Neomodernisms Salon | Session III: Authoritarian, Nationalist, and Populist Returns Event

A promotional poster titled “NEOMODERNISMS: An Online Salon” advertises a Zoom discussion on emerging trends in contemporary modernism, listing speakers, session title, hosts, date and time. Three speaker headshots appear in the centre, with institutional logos and a QR code at the bottom.
Time:
10:00 to 11:30 EDT | 15:00 to 16:30 BST | 16:00 to 17:30 CEST
Date:
2026-05-07 15:00:00
Venue:
Online on Zoom

Event details

From pro-Putin cultural policy to the roaring twenties parties of MAGA, contemporary authoritarian, nationalist, and populist movements abound with returns to - or of - modernist aesthetics, figures, and ideologies.  What does this mean for contemporary understandings of modernism? How is modernist heritage shaped by geopolitical forces? What is the valency of historical modernism in contemporary political economy?

Making Gatsby Great Again? - Philip McGowan, Queen's University Belfast

To celebrate Hallowe’en in 2025, a Great Gatsby -themed party was held at Mar-a-Lago, Donald Trump’s Palm Beach, Florida resort. What it possibly tells us about F. Scott Fitzgerald’s modernist text as well as contemporary appropriations of it in Trump’s America is the focus of this talk.
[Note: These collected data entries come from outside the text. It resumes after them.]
{"formula": "SiO2 glass", "case": "one N2 molecule, at one cell's bottleneck, in a ring of 7 Si and 7 O atoms, centred 2.08 Å from the nearest atom of the undisturbed glass, closest contact N to O 2.65 Å", "xc": "transition-state theory on r2SCAN+rVV10", "remark": "not checked against measurements; a learned potential made the glass; uncertain by an order of magnitude or more", "log10 permeability coefficient (mol m⁻¹ s⁻¹ Pa⁻¹) for that cell at 25 °C, dilute gas": -29.4, "log10 permeability coefficient (mol m⁻¹ s⁻¹ Pa⁻¹) for that cell at 200 °C, dilute gas": -24.1, "log10 permeability coefficient (mol m⁻¹ s⁻¹ Pa⁻¹) for that cell at 400 °C, dilute gas": -21.4, "log10 permeability coefficient (mol m⁻¹ s⁻¹ Pa⁻¹) for that cell at 900 °C, dilute gas": -18.5}
{"formula": "amorphous organosilicate dielectric (SiCOH) averaging 0.67 methyl groups per silicon atom (simulated as Si27C18O45H54)", "case": "one He atom", "xc": "transition-state theory on PBE0-D3(BJ) on r2SCAN+rVV10 geometries", "remark": "not checked against measurements; the glass is a bond-switching model; uncertain by an order of magnitude or more; a real film may be far more permeable; in some cells the gas only turns or shifts at the saddle, or a lower path may be missing, or what the saddle joins is unconfirmed, or the barrier is only a lower bound for its path", "log10 P (P in mol m⁻¹ s⁻¹ Pa⁻¹, dilute gas, 25 °C, median of 5 cells)": -13.9, "log10 P (P in mol m⁻¹ s⁻¹ Pa⁻¹, dilute gas, 200 °C, median of 5 cells)": -13.4, "log10 P (P in mol m⁻¹ s⁻¹ Pa⁻¹, dilute gas, 400 °C, median of 5 cells)": -13.1}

Computed values

With PET-OMAD-S (machine-learned potential), we obtain for tetragonal AgZn2AlSe4 (I-42m, #121) an energy of formation of -0.6 eV per atom.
According to PBEsol, a neutral Se antisite on the Sb site in NaSbSeTe (R3m) (28-atom simulation cell) (remark: doubtful) has a net spin magnetization integrated over the cell of 0.499 μB and a largest on-site spin moment of 0.108 μB.

At the LDA level, a neutral Rh-on-Sc antisite in B2 ScRh (Pm-3m) (32-atom cell, Rh-rich) (remark: doubtful: it includes the strain energy of another functional's geometry) shows a formation energy E_f of 0.55 eV.

According to LDA, the (100) surface plane of θ-Al2O3 (C2/m) (t_film = 11.6 Å) has a specific surface energy of 0.93 J/m². Measurements on Al2O3 (phase not stated) find a mean surface energy of 0.905 J/m² (polycrystal).

According to PET-OMat-S (machine-learned potential), TiNiGe (Pnma) has a heat of formation of -0.66 eV atom⁻¹.

According to HSEsol, the (010) surface plane of InSc2BN4 (Cm) (t_film = 5.2 Å) (remark: doubtful: the cells may differ in a second way, such as a distortion that only some of them made, so their differences needn't come from the stated change) has an electron affinity of 3.00 eV.

According to LDA, a nanosheet of PdPtBr2Cl2 (remark: doubtful: it includes the strain energy of another functional's geometry) has a mixing enthalpy ΔH_mix with respect to PdPtCl4 and PdPtBr4 in the same 2D structure of 1.629 meV atom⁻¹.

At the HSEsol level, Pb4SnS4Se (I4mm) shows a calculated direct band gap of 0.641 eV.

According to PBE, a neutral Na vacancy in NaH (I4/mmm) (under +1% of biaxial strain in the (001) plane, 32-atom cell) has an average outward displacement of the defect's nearest neighbors of 0.174 Å and a max. displacement of host atoms of 0.185 Å.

Philip McGowan is a Professor of American Literature and Associate Dean for Internationalisation at Queen’s University Belfast. He served two terms as the President of the European Association for American Studies, from 2016 to 2024 and holds research interests in twentieth- and twenty-first-century American poetry and fiction.

Who owns Russian Modernism? - Katerina Pavlidi, University College Dublin

In this talk, Katerina Pavlidi explores how Russia’s authoritarian turn since 2012 has engulfed Russian modernism and postmodernism within a neo-conservative and traditionalist ideological framework. Particularly, she focuses on how Russia’s 2014 State Cultural Policy has reframed the history of Russian modernism and reshaped the meaning of ‘contemporary art’. A key focus of her talk is a 2016 Moscow exhibition – Forever Contemporary: Art of the 20th-21st Centuries – which defanged Russian modernism and rebranded it as a precursor to a new idea of contemporary Russian art. Through this lens, Pavlidi examines how claims to the legacies of Russian modernism have become a primary battleground in the broader struggle over Russia’s political and cultural future.
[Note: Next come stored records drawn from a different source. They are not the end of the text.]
Simulation summary

With PBEsol + dilute-defect thermodynamics, we obtain for interstitial Ti (Ti(i)) in TiAl2 in Cmmm, no. 65 (with lattice parameters ordered a < b) (remark: not checked against measurements) an effective formation energy at low temperature (stoichiometric crystal) of 4.28 eV.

Simulation summary

Task: estimate the DFT (r2SCAN) result for cubic ZrSrO<sub>3</sub> (space group Pm-3m).
Answer: heat of formation -3.60 eV atom⁻¹
When ZrSrO3 (Pnma) is measured, the formation enthalpy is -1778.2 kJ/mol (298 K).

Q: What does PBE+D3(BJ) give for TaWSe4 (space group P-3m1)?
A: The heat of formation is -0.67 eV atom⁻¹.

Q: What does DFT (PBE) give for RuNbBa<sub>2</sub>O<sub>6</sub> (space group Fm-3m)?
A: The heat of formation is -2.45 eV atom⁻¹.

Q: What does PET-MAD-S 1.6 (machine-learned potential) give for HfTi3N4 (space group R-3m)?
A: The heat of formation is -1.96 eV atom⁻¹.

Simulation summary

Q: What does DFT (r2SCAN) give for Sn on Hf's site in monoclinic HfO2 (P21/c) (charge 0) (remark: such values missed their lab check, which had only other elements)?
A: The initial-state Hf 4f binding-energy shift from the perfect crystal (one atom 3.3 Å from the defect's centre) is -0.04 eV, the initial-state Hf 4f binding-energy shift from the perfect crystal (mean over 3 atoms 3.4 Å from the defect's centre) is 0.00 eV, the initial-state Hf 4f binding-energy shift from the perfect crystal (one atom 3.5 Å from the defect's centre, the lower in value of 2 sorts there) is -0.09 eV, the initial-state Hf 4f binding-energy shift from the perfect crystal (one atom 3.5 Å from the defect's centre, the higher in value of 2 sorts there) is -0.03 eV and the initial-state Hf 4f binding-energy shift from the perfect crystal (one atom 3.6 Å from the defect's centre) is -0.07 eV.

Computed values

amorphous InGaZnO4, O atom (bonded to 1 Ga and 3 Zn; 2.74 Å from the defect) at an O vacancy holding one H (charge +1; as H on metal; the missing O was bonded to 2 In and 2 Zn; nearest metals Zn at 1.9 Å, In at 2.0 Å, In at 2.4 Å, Zn at 2.5 Å and Zn at 3.8 Å); HSE06 on r2SCAN geometries (remark: such values missed their lab check; a learned potential made the glass; the sign means little, as η is near 1); quadrupole coupling C_Q of ¹⁷O: 3.78 MHz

Calculated properties

When rhombohedral Bi2Te3 in #160 is calculated with HSE06+D3(BJ), the calculated smallest direct gap is 0.703 eV. Experiment gives Bi2Te3 (R-3m) a smallest direct gap of 0.18 eV.
When cubic Ca6ZrSe8 in #225 is calculated with DSH, the calculated smallest direct gap is 3.233 eV.
When MgPb2SnS4 in P2/m (+2.4% uniaxial strain along [100], other dimensions held) is calculated with hybrid DFT (HSE06), the calculated smallest direct gap is 0.315 eV.
When tetragonal Cs4InF5 in #79 is calculated with DD-PBE0, the calculated smallest direct gap is 6.465 eV.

At the GW (G₀W₀@PBE) level, ScAl$_{5}$N$_{6}$ (C2/m, #12) (+2% uniaxial deformation along [010]) shows a theoretical band-gap energy of 4.1 eV.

Calculations on BaSn$_2$ (space group Pnma, #62) with PET-OMAD-S (machine-learned potential) yield a V/N of 34.8 Å^3/atom. Measurements on BaSn2 (P-3m1) find a volume of 34.65 Å³/atom (293 K, diffraction).

With HSEsol+SOC, we obtain for NbTa3 (space group P42/mmc) (on the lattice of NbW3) a calculated band gap of 0.00 eV.

With HSE06, we obtain for Mg$_2$AgHg$_3$ (space group R-3m, #166) a calculated band gap of 0.00 eV.

Calculations on ZrNb2CN2 (space group I4mm) with HSE06 yield a density of states within about 0.2 eV of the Fermi energy of 0.267 states/eV per atom.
Simulation summary

BaSrO8 (P2/m) (2 + 2 superlattice) was studied in PBEsol (remark: doubtful: the cells may differ in a second way, such as a distortion that only some of them made, so their differences needn't come from the stated change), where its average nearest-neighbor distance around Sr (CN = 10) equals 2.632 Å and its average nearest-neighbor distance around Ba (CN = 10) equals 2.751 Å.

Calculated properties

Task: estimate the MS1 result for Rh replacing Os in OsLi4H6 (R-3c) (1/4 substitution) (remark: doubtful).
Answer: total magnetization of the cell 0.408 μ_B and largest single-site spin moment (m_max) 0.150 μ_B

Task: estimate the DFT (PBEsol) result for Mg replacing W in scheelite-type WBaO4 (I41/a) (12.5% Mg doping).
Answer: total magnetization of the cell 4 μ_B and largest single-site spin moment (m_max) 0.780 μ_B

Katerina Pavlidi is a Postdoctoral Fellow at University College Dublin, working on the Research Ireland-funded project Imaginative Literature and Social Trust, 1990-2025. She is co-editor of Dis/Trusting the Digital World in Imaginative Literature, forthcoming with Edinburgh University Press.
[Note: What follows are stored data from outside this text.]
First-principles data

At the r2SCAN with HSE06 band edges level, Yᵢ in YAM (yttrium aluminium monoclinic) (in the growth that favours it most) shows a formation energy at the VBM for charge state -3 of 22.04 eV.
According to r2SCAN with HSE06 band edges, Ga on Sn's site in Ba3Sn2 [P43212] (in the growth that favours it most) has a formation energy at the VBM for charge state +1 of 0.44 eV, a formation energy at the VBM for charge state 0 of 0.72 eV and a formation energy at the VBM for charge state -1 of 1.17 eV.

Simulation summary

crystal & symmetry & system & theory & remark & result & experiment \\
\hline
alpha-LiMgP & - & - & GGA-PBEsol & without LO-TO splitting & highest zone-center phonon 352 cm-1 & - \\
CHfW & No. 156 & - & SevenNet-0 (machine-learned potential) & - & lowest optical phonon at the zone centre (negative if imaginary) 110.0 cm⁻¹ & - \\
C$_2$HfTa & No. 123 & superlattice with 1/1 periodicity & r²SCAN & - & formation energy -0.96 eV/atom & - \\
hexagonal WC & P-6m2 & -1.2% uniaxial strain along [0001] & GGA-PBEsol & - & resistivity from phonons at 300 K (in the basal plane) 9.769 μΩ cm; resistivity from phonons at 300 K (along c) 12.26 μΩ cm; electron-phonon coupling constant λ 0.154; electrons' mean free path at 300 K 24.93 nm & unstrained WC (P-6m2): resistivity = 20 μΩ cm (298 K); unstrained WC (WC type, P-6m2): resistivity = 19.2 μΩ cm \\
rock-salt BaTe & - & +0.75% strain applied along the [001] axis & r²SCAN & - & volume 44.5 Å³/atom & unstrained BaTe (Fm-3m): volume = 42.62 Å³/atom (diffraction) \\
MgSe$_2$Zn & No. 160 & - & LAK & - & hole mass (harmonic mean over directions) 0.419 m_e & - \\
Au & - & - & PW91 & - & density of states within about 0.2 eV of the Fermi level 0.292 states/eV per atom; mean Fermi velocity 13.31 10⁵ m/s; Drude plasma energy (mean over directions) 8.734 eV; resistivity times mean free path, ρλ (mean over directions) 8.693 10⁻¹⁶ Ω m² & plasma energy = 9 eV (Drude, interband term separate) \\
L10 CdPd & - & - & AM05 & - & calculated band gap 0.00 eV & - \\
TiSiC2 & P-4m2 & -1% biaxial strain in the (110) plane & GGA-PBEsol & - & volume 11.5 Å³/atom & - \\
δ-H$_2$Nb & - & -2.4% strain applied along the [001] axis & r²SCAN & - & density of states within about 0.2 eV of the Fermi level 0.321 states/eV per atom; mean Fermi velocity 5.603 10⁵ m/s; Drude plasma energy (mean over directions) 6.078 eV; Drude plasma energy (in the basal plane) 6.249 eV; Drude plasma energy (along c) 5.721 eV; resistivity times mean free path, ρλ (mean over directions) 8.134 10⁻¹⁶ Ω m² & - \\
Al$_2$CuRh & No. 123 & - & GGA-PBEsol & - & elastic Debye temperature 457.1 K & - \\
HfN$_4$Zr$_3$ & No. 187 & - & r²SCAN & - & lowest optical phonon at the zone centre (negative if imaginary) 105.0 cm⁻¹ & - \\
B1 PbTe & - & - & HSE & - & calculated band gap 1.10 eV & band gap = 0.32 eV (298 K) \\
AlBP$_2$ & No. 160 & - & GGA-PBEsol & - & lowest optical phonon at the zone centre (negative if imaginary) 128.5 cm⁻¹; mean lattice thermal conductivity at 300 K 60.92 W/(m K); lattice thermal conductivity across the c axis at 300 K 61.76 W/(m K); lattice thermal conductivity along the c axis at 300 K 59.24 W/(m K); mean lattice thermal conductivity at 300 K with a single isotope of each element 61.78 W/(m K) & - \\
CNaOP & No. 160 & - & SevenNet-0 (machine-learned potential) & - & volume 22.7 Å³/atom & - \\
Al & - & +2% strain applied along the [001] axis & r²SCAN & - & volume 16.0 Å³/atom & unstrained Al (Fm-3m): volume = 16.41 Å³/atom (diffraction) \\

Schmitt on Google Alert - Joseph Owen, University of Southampton

Online citations of "Carl Schmitt" proliferate in times of crisis. The Catholic Church is in "a state of exception"; the MAGA movement advocates for using "extra-legal power" against decadent cosmopolitan elites; the modern rhetoric of terrorism is defined by its distinction between "friend and enemy"; and the war with Iran is explained by Israel and America's need to subjugate "zones of influence". In all these instances, Schmitt provides conceptual shorthand for articulating contemporary conservative and neofascist imaginaries. Yet the routine, surface deployment of Schmitt’s ideas obfuscates the dubious blend of aesthetics, expediency, ideology, and power in his philosophy. I argue that Schmitt’s navigation of modernism—threaded through his fiction, literary criticism, legal treatises, and political writings—illuminates his aphoristic misuse in the present.

Dr Joseph Owen is a Research Fellow in English at the University of Southampton. His research examines modernist literature, film, and political theology. He is writing a book on Carl Schmitt and literary modernism for Bloomsbury.